Read the preview and see what you think. The rest of the novel is very much in the same style.
(reviewed within a month of purchase)
on Oct. 30, 2009 :
Seen Any Dragonflies Lately?, October 30, 2009
By J. A. Norman (Birmingham, AL) - See all my reviews
If you happen to read while standing up, sit down. If you read while sitting down, find something and hang on! David A. Ross's novel, "Calico Pennants" starts out setting you up for a nice, relaxing read about a man named Julian who takes a vacation to Hawaii. Next, he buys a big boat and next...well, if you think this reviewer is going to tell you anymore about the plot, click the Delete button.
David A. Ross is definitely not new to writing. This author has been around the literary block a time or two and knows how to write a
page-turner. When I began the read, I thought I would make it to the end of Part I and come back to it later. Well, it's much, much later and I couldn't stop until the last period appeared at the end of the last sentence! Several times I thought I had things figured out. More than several times I realized I did not. Books that pick you up and have the power to carry you on adventures is my kind of book. "Calico Pennants" is my kind of book.
A novice sailor with a new boat on his hands takes a weekend trip to get the hang of being a ship's captain. He loses his anchor (well, the boat does), the engine won't start and he drifts from Hawaii far out into the South Pacific Ocean. He loses track of time, loses consciousness and winds up with the boat's hull jammed deeply in the sandy beach of a small island very far from Hawaii.

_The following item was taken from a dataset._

Computed values

r2SCAN run on BaMg2V2O8 (R-3), at 300 K finished: median velocity of phonons carrying heat along the worst-conducting direction = 2.1 km s⁻¹, median lifetime of the phonons responsible for heat conduction along the hardest heat-flow direction = 9.2 ps
r²SCAN+rVV10 run on RbErZnTe3 (Cmcm, orthorhombic), at 300 K finished: median velocity of phonons carrying heat along the best-conducting direction = 1.2 km s⁻¹, median lifetime of heat-carrying phonons along the direction of highest thermal conductivity = 11 ps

Meanwhile, years and years before in a flashback, Amelia Earhart is making her attempt at circling the globe and her plane goes down in...yes, somewhere in the South Pacific Ocean...yet, when Julian finally awakes and realizes he is shipwrecked, he is aware of a plane's sputtering, gasping-for-gas sound above him. He follows the sound to where he assumes the crash to be and find... nothing! Time zones are in conflict here but you must keep reading for it only gets better and you'll have to decide how Earhart influences Julian. Strange? Read on.

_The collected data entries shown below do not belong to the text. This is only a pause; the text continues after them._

First-principles data

- D8m pentavanadium trisilicide, DFT-r2SCAN optimised crystal structure: GGA-PBEsol v<sub>F</sub> (Fermi-surface average) 1.99 ×10⁵ m/s
- a-SiO<sub>2</sub> (4.1 OH/nm²), MoF6 adsorbed on a full inhibitor layer of trimethoxy(propyl)silane (bound by Si(nPr)(OMe)3 + H* → SiC5H13O2* + CH4O; 2.8 per nm²), 1.45 nm² periodic slab, gas held at 10 Pa: transition-state theory on rev-vdW-DF2//r2SCAN+rVV10 (remark: not checked against measurements; one patch of a glass that a learned potential made; the slab has a lower form; with estimated vibrations) base-10 logarithm of the equilibrium fractional coverage of the intact adsorbate at 400 °C, without reactions -10.7
- 4H-SiC [P63mc], P on Si's site next to interstitial H, on the hexagonal site of Si, net spin 0 μB at charge +2 and 1 μB at charge +1, in a metastable form at charge +2: HSE (remark: one charge is never the lowest (negative U); the pair isn't bound at some charges) (2+/+) level relative to the valence band maximum 1.67 eV, (2+/+) level's depth below the conduction band minimum 1.47 eV
- free-standing HfO<sub>2</sub> slab (parent phase: polar orthorhombic Pca21, orientation: (111), cation layers: 2), without surface passivation, polar axis along [001]: r2SCAN+rVV10 (remark: not checked against measurements) cation layer 1–2 spacing (numbering from the +P face) 2.925 Å
- B + Br system (two neutral atoms in free space), lowest-energy state found, ratio of the interatomic potential to the unscreened nuclear repulsion: scalar-relativistic r2SCAN (remark: not checked against measurements) Coulomb screening function at an internuclear distance of 0.9 Å 0.0207, Coulomb screening function at an internuclear distance of 1 Å 0.0140, Coulomb screening function at an internuclear distance of 1.1 Å 0.00881, Coulomb screening function at an internuclear distance of 1.2 Å 0.00495, Coulomb screening function at an internuclear distance of 1.3 Å 0.00215, Coulomb screening function at an internuclear distance of 1.4 Å 0.000156
- bare ruthenium(0001), reaction CCTBA → Co2(CO)5(C6H10)* + CO* (CCTBA = dicobalt hexacarbonyl tert-butylacetylene), 1.01 nm² periodic slab, gas held at 10 Pa: transition-state theory on r2SCAN+rVV10 (remark: this method missed its lab check on sticking probabilities; a lower path may exist; other bonds change too; the adsorbed molecule has a nearly broken bond; the product can fall back, so it assumes a further step that takes 1 s; with estimated vibrations) log10 of the net rate per site in s⁻¹ at 150 °C, ignoring competing reactions 4.1, log10 of the net rate per site in s⁻¹ at 250 °C, ignoring competing reactions 3.8, log10 of the net rate per site in s⁻¹ at 350 °C, ignoring competing reactions 3.4, log10 of the net rate per site in s⁻¹ at 450 °C, ignoring competing reactions 3.1
- β-silicon nitride, point defect O<sub>N</sub>, substitutional on Wyckoff letter c (multiplicity 2), silicon coordination number 3, mean neighbour distance 1.73 Å: HSE (remark: this method missed its lab check) maximum stable charge state 1 e, lowest stable net charge -1 e
- layered hexagonal (held flat) GaN with Sc on 25% of the cation sites, clamped to the wurtzite phase's (0001) plane at +2% biaxial strain, one quasi-random Ga36Sc12N48 cell: GGA-PBEsol (remark: not checked against measurements) energy relative to the wurtzite film 262.9 meV per formula unit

David A. Ross describes the surroundings on this tiny atoll vividly and precisely and you can almost hear the coconuts hitting the sand and the Trade Winds blowing through the palm fronds. It's interesting what this author does with the different way things look in varying lighting.
The comic relief is wondrously carried out by a very talented, verbal parrot. He and Julian have made this trip together and toward the end of the book they both share something that draws them very close together. The bird takes on human traits and becomes one of the strong characters in the book.
You must read this novel if you want something different from the norm. It's about taking risks, about what it would be like to live in Paradise. It's about finding out who you are and it's most of all, about time, the real main character in this riveting novel.
I gave this novel 5 stars for brilliant writing and creativity at its best!